- _REQUIRED WORK_
Check every line below for the word "minimum" and copy the ones that have it.

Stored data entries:
---*---

- NiRu(110) slab in P4/mmm, 10.9 Å thick film: DFT (PBEsol) surface energy γ 2.9 J/m2
- CdSnSSe in R3m, two-dimensional structure, 2-layer stack: DFT-LDA (remark: doubtful) valence band maximum below the vacuum level 5.3 eV
- gray tin (Sn), (111) surface, 7.5-Å-thick slab passivated with hydrogen: revPBE+D3(BJ) valence band maximum below the vacuum level 4.6 eV
- GaF3 in R-3c: DFT (PBEsol) formation enthalpy -2.6 eV per atom; vs lab value: formation enthalpy = -1164 kJ/mol
- Pt4SeS7 in P3m1, two-dimensional structure, 1 monolayer: PET-OMat-S+D3(BJ) (machine-learned potential) cleavage energy E_cl 0.6 J/m2
- trigonal Te(0001) slab, 11.9 Å thick film: DFT-LDA electron affinity χ 5.1 eV; vs lab value: Te (P3121): electron affinity = 4.44 eV (298 K)
- isoferroplatinum (FePt3), (111) surface, 8.9 Å thick film: vdW-DF-cx (remark: not the ground state) spin polarization near the Fermi level -22.57 %, largest atomic spin magnetic moment 3.209 Bohr magnetons
- AlGa2PAs2 in P3m1, point defect Sn_As (next to 4 Ga), on 1 of 8 sublattice sites: DFT (PBEsol) (remark: doubtful: it includes the strain energy of another functional's geometry) substitution energy 1.6 eV
- SiGe(100) slab in Pmma, 9.9-Å-thick slab passivated with hydrogen: DFT (r2SCAN) theoretical smallest valence-to-conduction band gap at the same k-point 1.391 eV
- InBiPBr, S substituting for Br in a sheet, under +2% of biaxial strain in its plane, 25% S: DFT (PBEsol) (remark: doubtful) work function φ 5.3 eV
- MoWC2 in P-3m1, point defect S_C, on 1 of 18 sublattice sites: DFT-LDA density of states N(E) averaged over approximately E_F ± 0.4 eV 0.275 states/eV per atom
- TiNbC2 in R-3m, (10-10) surface, 4.5 Å film: DFT-LDA density of states N(E) averaged over approximately E_F ± 0.2 eV 0.724 states/eV per atom
- Y3Au2 in P4/mbm, (100) surface, 12.1 Å film: DFT-LDA (remark: doubtful: it includes the strain energy of another functional's geometry) surface energy γ 1.4 J/m2
- sinoite (Si2N2O), (010) surface, 11.1 Å thick film: DFT (PBE) surface energy γ 2.0 J/m2
- 2H-SiC in P63mc, (11-20) surface, 9.2 Å film, hydrogen-capped: HSE06@PBE theoretical bandgap 3.8 eV; vs lab value: bulk SiC (2H, P63mc): band gap = 3.2 eV
- ZnSiAs2 in R3m, Ag substituting for Zn, 1 in 7: revPBE density of states N(E) averaged over approximately E_F ± 0.4 eV 0.219 states/eV per atom
- löllingite (FeAs2), (100) surface, 7.9 Å thick film: rev-vdW-DF2 (remark: doubtful) work function φ 4.9 eV
- ZnMg3O4 in Pm-3m: PET-OMat-S (machine-learned potential) Debye temperature Θ_D from the average sound velocity 752.9 K
- MgCdSTe(11-20) slab in P3m1, 4.3 Å thick film: HSE06@PBE electron affinity χ 3.1 eV
- CoZn2Cd2MgO6 in Cm: DFT (PBE) volume 14 Å3/atom
- InSb(110) slab, 9.3 Å thick film: DFT (PBE) mean distance to the closest neighbouring atom 2.858 Å, slab thickness between the outermost nuclei 7.665 Å, shortest interatomic contact 2.846 Å
- Mo2GaC MAX phase in P63/mmc, W substituting for Mo, 6.25% W: DFT (r2SCAN) density of states N(E) averaged over approximately E_F ± 0.4 eV 0.550 states/eV per atom
- beta-MoSi2: hybrid DFT (HSE06) theoretical smallest valence-to-conduction band gap at the same k-point 1.104 eV
- LiAu3 in Pm-3m, point defect Pd_Li, 12.5% Pd substitution: DFT-LDA (remark: doubtful) density of states N(E) averaged over approximately E_F ± 0.4 eV 0.282 states/eV per atom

SCAN gives Hf4CN3 (space group I4/mmm) (remark: doubtful: it includes the strain energy of another functional's geometry) an energy relative to the C2/m ordering with 46% unlike pairs of -0.049 meV/atom.
r2SCAN meta-GGA gives Sc3InN4 (space group C2/m) (C2/m order with 38% unlike pairs) an energy relative to the C2/m ordering with 46% unlike pairs of -1.397 meV/atom.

First-principles data

1. YInGaN3(1 0 0) surface (P2_1), 10.6 Å film: SCAN+rVV10 (remark: doubtful: it includes the strain energy of another functional's geometry) surface energy per unit area 1.81 J m⁻²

ZnO, antimony dopant on a zinc site (Sb_Zn), charge +2, spin 1/2, about C3v symmetry, nucleus: Zn with 4 O at 1.93 to 2.08 Å, 3.35 Å from the atom with the most spin, mean of 6 alike / r²SCAN on HSE06 geometries (remark: this charge is never the stable one) / ⁶⁷Zn quadrupolar coupling constant CQ 21.8 MHz / spin-up minus spin-down electron count in the atom's Voronoi cell 0.004 electrons
diamond cubic Si in Fd-3m, Ge on Si's site next to In on Si's site, charge -1 / r2SCAN meta-GGA (remark: such values missed their lab check; one k-point can split like atoms by about 0.3 eV; the frozen core may make Si's shifts 10 to 20% too large) / initial-state contribution to the Si 2p XPS binding-energy shift from the pristine crystal, averaged over 3 atoms 3.0 Å from the defect centre -0.29 eV / initial-state contribution to the Si 2p XPS binding-energy shift from the pristine crystal, averaged over 3 atoms 3.2 Å from the defect centre -0.77 eV / initial-state contribution to the Si 2p XPS binding-energy shift from the pristine crystal, averaged over 4 atoms 4.0 Å from the defect centre -0.23 eV / initial-state contribution to the Si 2p XPS binding-energy shift from the pristine crystal, averaged over 3 atoms 4.1 Å from the defect centre -0.32 eV / initial-state contribution to the Si 2p XPS binding-energy shift from the pristine crystal, averaged over 6 atoms 4.9 Å from the defect centre -0.29 eV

Computed values

r2SCAN gives a Cl–C defect pair (Clᵢ–C_Si) in silicon (defect charge +1, C1 point symmetry) a length of the shortest C–Si bond at the defect center in a supercell of 64 lattice sites with single-k-point sampling of 1.935 Å, an average distance between the defect Cl and its 2 neighbouring Si atoms in a supercell of 64 lattice sites sampled at a single k-point of 2.140 Å and a net spin magnetic moment of 0 Bohr magnetons.
RPBE at r2SCAN's lattice gives a Si–C defect pair (SiAl–CO) in corundum (alumina) (defect charge -1, C1 point symmetry) a bond length r(C–Si) in the defect centre of 1.724 Å.
HSE06 at r2SCAN's lattice gives a Ge–C defect pair (GeSi–CO) in quartz (silica) [P3₂21] (defect charge 0, C1 point symmetry) a bond length r(C–Si) in the defect centre of 1.795 Å.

{"formula": "CaAg2Zn", "sg": "Cmcm", "xc": "r²SCAN", "ρ × λ (worst axis) [×10⁻¹⁶ Ω m²]": 17.3}
{"formula": "BaMn2C2", "sg": "I4/mmm, no. 139", "xc": "r²SCAN", "ρ × λ (worst axis) [×10⁻¹⁶ Ω m²]": 50.1}
{"formula": "MgPt4", "sg": "Imma, no. 74", "xc": "r²SCAN", "ρ × λ (worst axis) [×10⁻¹⁶ Ω m²]": 17.8}
{"formula": "Sr3Rh6As5", "sg": "Pmmn, no. 59", "xc": "r²SCAN", "ρ × λ (worst axis) [×10⁻¹⁶ Ω m²]": 127}
{"formula": "Sr4ZnSi3", "sg": "Pmm2, no. 25", "xc": "r²SCAN", "ρ × λ (worst axis) [×10⁻¹⁶ Ω m²]": 813}
{"formula": "Np2AsN2", "sg": "P-3m1, no. 164", "xc": "r²SCAN", "ρ × λ (worst axis) [×10⁻¹⁶ Ω m²]": 40.9, "current spin polarization [%]": 100}
{"formula": "Mn2NiPt8", "sg": "C2/m", "xc": "r²SCAN", "ρ × λ (worst axis) [×10⁻¹⁶ Ω m²]": 22.8, "current spin polarization [%]": 8}
{"formula": "Pd6ZnAl", "sg": "Cmmm", "xc": "r²SCAN", "ρ × λ (worst axis) [×10⁻¹⁶ Ω m²]": 15.7}
{"formula": "RhZnAl4", "sg": "I41/amd, no. 141", "xc": "r²SCAN", "ρ × λ (worst axis) [×10⁻¹⁶ Ω m²]": 10.9}
{"formula": "BiSc3N2", "sg": "P63/mmc", "xc": "r²SCAN", "ρ × λ (worst axis) [×10⁻¹⁶ Ω m²]": 32.6}
{"formula": "Y4CoPd3", "sg": "P4/mmm, no. 123", "xc": "r²SCAN", "ρ × λ (worst axis) [×10⁻¹⁶ Ω m²]": 29.3}
{"formula": "La4GeAs2S", "sg": "P2/m, no. 10", "xc": "r²SCAN+rVV10", "ρ × λ (worst axis) [×10⁻¹⁶ Ω m²]": 126}
{"formula": "La3Cu4Ga4", "sg": "Immm, no. 71", "xc": "r²SCAN", "ρ × λ (worst axis) [×10⁻¹⁶ Ω m²]": 26.2}
{"formula": "BaSrMgAg", "sg": "Amm2, no. 38", "xc": "r²SCAN", "ρ × λ (worst axis) [×10⁻¹⁶ Ω m²]": 33.4, "current spin polarization [%]": -16}
{"formula": "AgIn12Sn6", "sg": "R-3, no. 148", "xc": "r²SCAN", "ρ × λ (worst axis) [×10⁻¹⁶ Ω m²]": 15.6}
{"formula": "Sr2CaGa", "sg": "P4/mmm, no. 123", "xc": "r²SCAN", "ρ × λ (worst axis) [×10⁻¹⁶ Ω m²]": 24.8}
{"formula": "CoPdO4", "sg": "P21/c, no. 14", "xc": "r²SCAN+U", "ρ × λ (worst axis) [×10⁻¹⁶ Ω m²]": 31.2, "current spin polarization [%]": -100}
{"formula": "NbFe3", "sg": "R-3m, no. 166", "xc": "r²SCAN", "ρ × λ (worst axis) [×10⁻¹⁶ Ω m²]": 22.9, "current spin polarization [%]": 10}
{"formula": "SbAs3", "sg": "R-3m, no. 166", "xc": "r²SCAN+rVV10", "ρ × λ (worst axis) [×10⁻¹⁶ Ω m²]": 68.8}
{"formula": "CaPtSi", "sg": "P21/c, no. 14", "xc": "r²SCAN", "ρ × λ (worst axis) [×10⁻¹⁶ Ω m²]": 62.1}
{"formula": "beta-DyAl3", "sg": "R-3m", "xc": "r²SCAN", "ρ × λ (worst axis) [×10⁻¹⁶ Ω m²]": 23.1}
{"formula": "Co3Si", "sg": "Pnma, no. 62", "xc": "r²SCAN", "ρ × λ (worst axis) [×10⁻¹⁶ Ω m²]": 36.5, "current spin polarization [%]": 17}
{"formula": "NdPtAl", "sg": "Pnma, no. 62", "xc": "r²SCAN", "ρ × λ (worst axis) [×10⁻¹⁶ Ω m²]": 25.4}
{"formula": "YTi2Sn", "sg": "Cmcm, no. 63", "xc": "r²SCAN", "ρ × λ (worst axis) [×10⁻¹⁶ Ω m²]": 52.9, "current spin polarization [%]": 17}
{"formula": "La4RhIn3", "sg": "P4/mmm, no. 123", "xc": "r²SCAN", "ρ × λ (worst axis) [×10⁻¹⁶ Ω m²]": 38.2, "current spin polarization [%]": -8}
{"formula": "LuIrH3", "sg": "Cmcm, no. 63", "xc": "r²SCAN", "ρ × λ (worst axis) [×10⁻¹⁶ Ω m²]": 862}
{"formula": "Nb2VRu3", "sg": "P4/mmm", "xc": "r²SCAN", "ρ × λ (worst axis) [×10⁻¹⁶ Ω m²]": 15.0}
{"formula": "Y3Ni2Pd", "sg": "P4/mmm", "xc": "r²SCAN", "ρ × λ (worst axis) [×10⁻¹⁶ Ω m²]": 9.97}
{"formula": "Ti4V4Mo3", "sg": "C2/m, no. 12", "xc": "r²SCAN", "ρ × λ (worst axis) [×10⁻¹⁶ Ω m²]": 31.8}
{"formula": "Mn2Pd8Ga", "sg": "Immm, no. 71", "xc": "r²SCAN", "ρ × λ (worst axis) [×10⁻¹⁶ Ω m²]": 17.8}
{"formula": "BaIrInSn", "sg": "R3m", "xc": "r²SCAN", "ρ × λ (worst axis) [×10⁻¹⁶ Ω m²]": 21.8}
{"formula": "KCdIn6", "sg": "P4/mmm, no. 123", "xc": "r²SCAN", "ρ × λ (worst axis) [×10⁻¹⁶ Ω m²]": 55.0}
Calculated properties

Crystal  Symmetry  Case  Method  Remark  Result
GaGe₂Te  R3m  -  HSE06  -  computed Eg 0.85 eV
Th3P4-type Th₃As₄  -  temperature: 600, bands: hse06, carriers: holes, doping: 19  phonons at Γ and the response to a field (r2SCAN)  -  static relative permittivity supplied to AMSET 34.1; effective polar optical phonon energy ħω_po 24 meV
zirconium tritelluride  P2₁/m  wavelength: 633, thickness: 10  r2SCAN, for the best-conducting or the mean polarisation  -  energy ħω_pl of the lowest plasma resonance (highest-conductivity or mean polarisation) 17.86 eV
Mg₆Ta₂SiC  P3m1  -  r2SCAN  -  solar absorptance of a flat surface 25 %; localized surface plasmon resonance quality factor −ε1/ε2 at 532 nm 1.21; optical reflectivity at a wavelength of 532 nm 75 %; T_vis (daylight, 10 nm thick film) 21 %; reflectance contrast between polarisations at 532 nm 3 points
SrHgTeS  Cmc2₁  -  r2SCAN with independent particles and vdW-DF-cx's gap, at long wavelengths  -  independent-particle birefringence Δn in the long-wavelength limit 0.311; zero-frequency IPA refractive index n(0) 3.15
InGaTeO₆  P312  -  r2SCAN, with polar phonons by Feynman's polaron  -  large-polaron mass m_pol (electrons) 0.311 m0
LaAuSi  I41md  -  r2SCAN  -  E_form -0.92 eV/atom
Dy₄Rh₅Bi₄  P-43m  -  r2SCAN  4f moments left out  max. atomic moment 0.67 μB; saturation magnetisation μ_0M_s 0.06 T; Fermi-level spin polarization magnitude 16 %; energy of the lowest non-ferromagnetic order relative to the ferromagnetic state 46.2 meV per magnetic atom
PBE+D3(BJ) gives MoCTe (Cmc21) (remark: doubtful) a length of lattice vector b of 14.02 Å.

PBEsol predicts that NaFeO2 (C2/m) (-1% biaxial strain in the (001) plane) (remark: doubtful) has a length of lattice vector b of 2.921 Å.

PBE predicts that In2ZnGe (Cmcm, no. 63) (remark: doubtful) has a length of lattice vector b of 6.646 Å and an average of the 13 shortest interatomic distances from the In site of 3.362 Å.

PBE gives a sheet of As4Se3S3 (+1% uniaxial strain along a shortest lattice vector) a length of lattice vector b of 11.69 Å, a mean nearest-neighbor separation of 2.332 Å, a thickness d from the bottommost to the topmost atom of 2.753 Å, a minimum first-shell distance around As of 2.279 Å, a first-shell As bond distance (max.) of 2.453 Å and a resulting in-plane strain in the transverse direction of -0.219 %.

In experiments on NaBF4 (Cmcm), a = 6.837, b = 6.262, c = 6.792 Å (diffraction, on the paper's own axes). PBE gives ferruccite (NaBF4) (Cmcm) (remark: doubtful) a length of lattice vector b of 6.314 Å.

As measured, LiCH3O3 (Pna21) has a = 9.986, b = 6.488, c = 4.852 Å (single crystal, 290 K, single-crystal X-ray diffraction, on the paper's own axes). r²SCAN+D3(BJ) gives lithium formate monohydrate (LiCH3O3) (remark: doubtful) a length of lattice vector b of 6.235 Å.

Measurements on CsAuTe (Pmma) find a = 6.211, b = 5.327, c = 7.172 Å (diffraction, on the paper's own axes). PBEsol gives CsAuTe (Pmma, no. 51) a length of lattice vector b of 5.389 Å, a c-axis length of 7.246 Å, a mass per unit volume of 6.568 g/cm³ and a mean nearest-neighbor separation of 2.979 Å.

rev-vdW-DF2 predicts that SnS (Imm2) (+2.4% biaxial strain in the (010) plane) (remark: doubtful) has a length of lattice vector b of 5.911 Å, a mean nearest-neighbor separation of 2.696 Å, a minimum first-shell distance around S of 2.696 Å, a first-shell S bond distance (max.) of 3.236 Å and an out-of-plane strain normal to (010) of 1.721 %.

crystal	symmetry	system	functional	remark	result
CuRh$_{5}$	P4/mmm	(101) surface, 10.4 Å thick film	SOGGA	-	vacuum work function 4.71 eV
In$_{4}$IrRh$_{2}$Sr	C2/m	-	PET-OMat-S (machine-learned potential)	-	atomic volume 22.0 Å3/atom
Zr4CuP	P4/mcc	S substituting for P, 1 in 4	DFT-r2SCAN	-	D(E) averaged from about 0.4 eV below to about 0.4 eV above E$_{F}$ 0.810 states/eV per atom
Li$_{3}$Nb$_{4}$O$_{12}$Sr	Im-3	point defect N$_\text{O}$, sublattice concentration 1/24	DFT-PBEsol	-	D(E) averaged from about 0.4 eV below to about 0.4 eV above E$_{F}$ 0.108 states/eV per atom
AlNb$_{2}$O$_{8}$V	Cm	-	DFT-r2SCAN	doubtful	hole conductivity effective mass (directional harmonic mean) 3.988 m_e
Fe$_{2}$Si	P-3m1	point defect Cu$_\text{Fe}$ (next to 3 Fe and 5 Si), sublattice concentration 1/24	DFT-PBEsol	-	substitution energy 1.23 eV
YSc2In3N6	P4/mmm	neutral In vacancy (site 2 of 2), 48-atom cell, from the pure elements	r²SCAN+D3(BJ)	-	ΔE$_{f}$ 5.05 eV
CN$_{2}$Nb$_{2}$Ta	P3m1	point defect Se$_\text{C}$ (site 1 of 2), sublattice concentration 1/8	optB88-vdW	doubtful: it includes the strain energy of another functional's geometry	substitution energy 4.65 eV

First-principles data

PET-OMat-S (machine-learned potential) gives LiBC₄As₄ (P4̄3m, No. 215) a mean atomic volume of 31.0 Å³/atom.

Formula  Space group  Case  Functional  Mean distance to the nearest neighbour [Å]  Distance between the film's outermost nuclei [Å]  Shortest distance between two atoms [Å]
TiAl5  C2/m, #12  (010) face, film thickness 17.1 Å  r2SCAN  2.734  15.26  2.670
Sc3Ru2NiSn3  P-62m, #189  (10-10) face, film thickness 6.4 Å  r2SCAN  2.643  4.884  2.593
Ta3NbMo2  P4/mmm  (110) surface, 9.1 Å film  r2SCAN  2.711  6.764  2.659
Y3Rh2Sn  P4/mmm, #123  (101) face, film thickness 9.7 Å  r2SCAN  2.859  8.084  2.696
TiWO5  Cm, #8  (010) face, film thickness 5.7 Å  HSE06  1.760  5.664  1.664
Sc2RuCo  P4/mmm, #123  (110) face, film thickness 6.6 Å  r2SCAN  2.664  4.444  2.566
ordered Cd0.2Hg0.4Zn0.4Te  I-4m2, #119  (100) face, film thickness 4.5 Å  HSE06  2.661  2.836  2.579
CSi7  C2/m, #12  (100) face, film thickness 3.7 Å  r2SCAN  2.147  2.699  1.786
MnPd4Cu4  I4/mmm, #139  (100) face, film thickness 7.9 Å  PBEsol  2.532  6.602  2.485
Nb4W3  Cm  (010) surface, 8.0 Å film  r2SCAN  2.631  6.422  2.509
PaCl4  I41/amd, #141  (001) face, film thickness 9.4 Å  PBEsol  2.627  8.453  2.500
Pd5Se2  C2/c  (001) surface, 13.6 Å film  r2SCAN  2.448  13.15  2.365
MnFe3Co  Cmmm, #65  (010) face, film thickness 9.9 Å  PBEsol  2.384  7.928  2.344
BaZn2AlGe  I4mm, #107  (100) face, film thickness 13.3 Å  r2SCAN  2.760  11.53  2.520
LaAu2Zn2  I4/mmm, #139  (100) face, film thickness 4.1 Å  r2SCAN  2.704  2.355  2.624
Zr4NS  I41md, #109  (100) face, film thickness 7.9 Å  r2SCAN  2.255  6.847  2.140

PBEsol gives KBiSTe [No. 160] (R3m order with 50% unlike pairs) a total energy with respect to the R3m configuration with 33% unlike-atom pairs of 23.26 meV per atom.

---*---

- _EXERCISE OUTPUT_
PBE gives a sheet of As4Se3S3 (+1% uniaxial strain along a shortest lattice vector) a length of lattice vector b of 11.69 Å, a mean nearest-neighbor separation of 2.332 Å, a thickness d from the bottommost to the topmost atom of 2.753 Å, a minimum first-shell distance around As of 2.279 Å, a first-shell As bond distance (max.) of 2.453 Å and a resulting in-plane strain in the transverse direction of -0.219 %.
rev-vdW-DF2 predicts that SnS (Imm2) (+2.4% biaxial strain in the (010) plane) (remark: doubtful) has a length of lattice vector b of 5.911 Å, a mean nearest-neighbor separation of 2.696 Å, a minimum first-shell distance around S of 2.696 Å, a first-shell S bond distance (max.) of 3.236 Å and an out-of-plane strain normal to (010) of 1.721 %.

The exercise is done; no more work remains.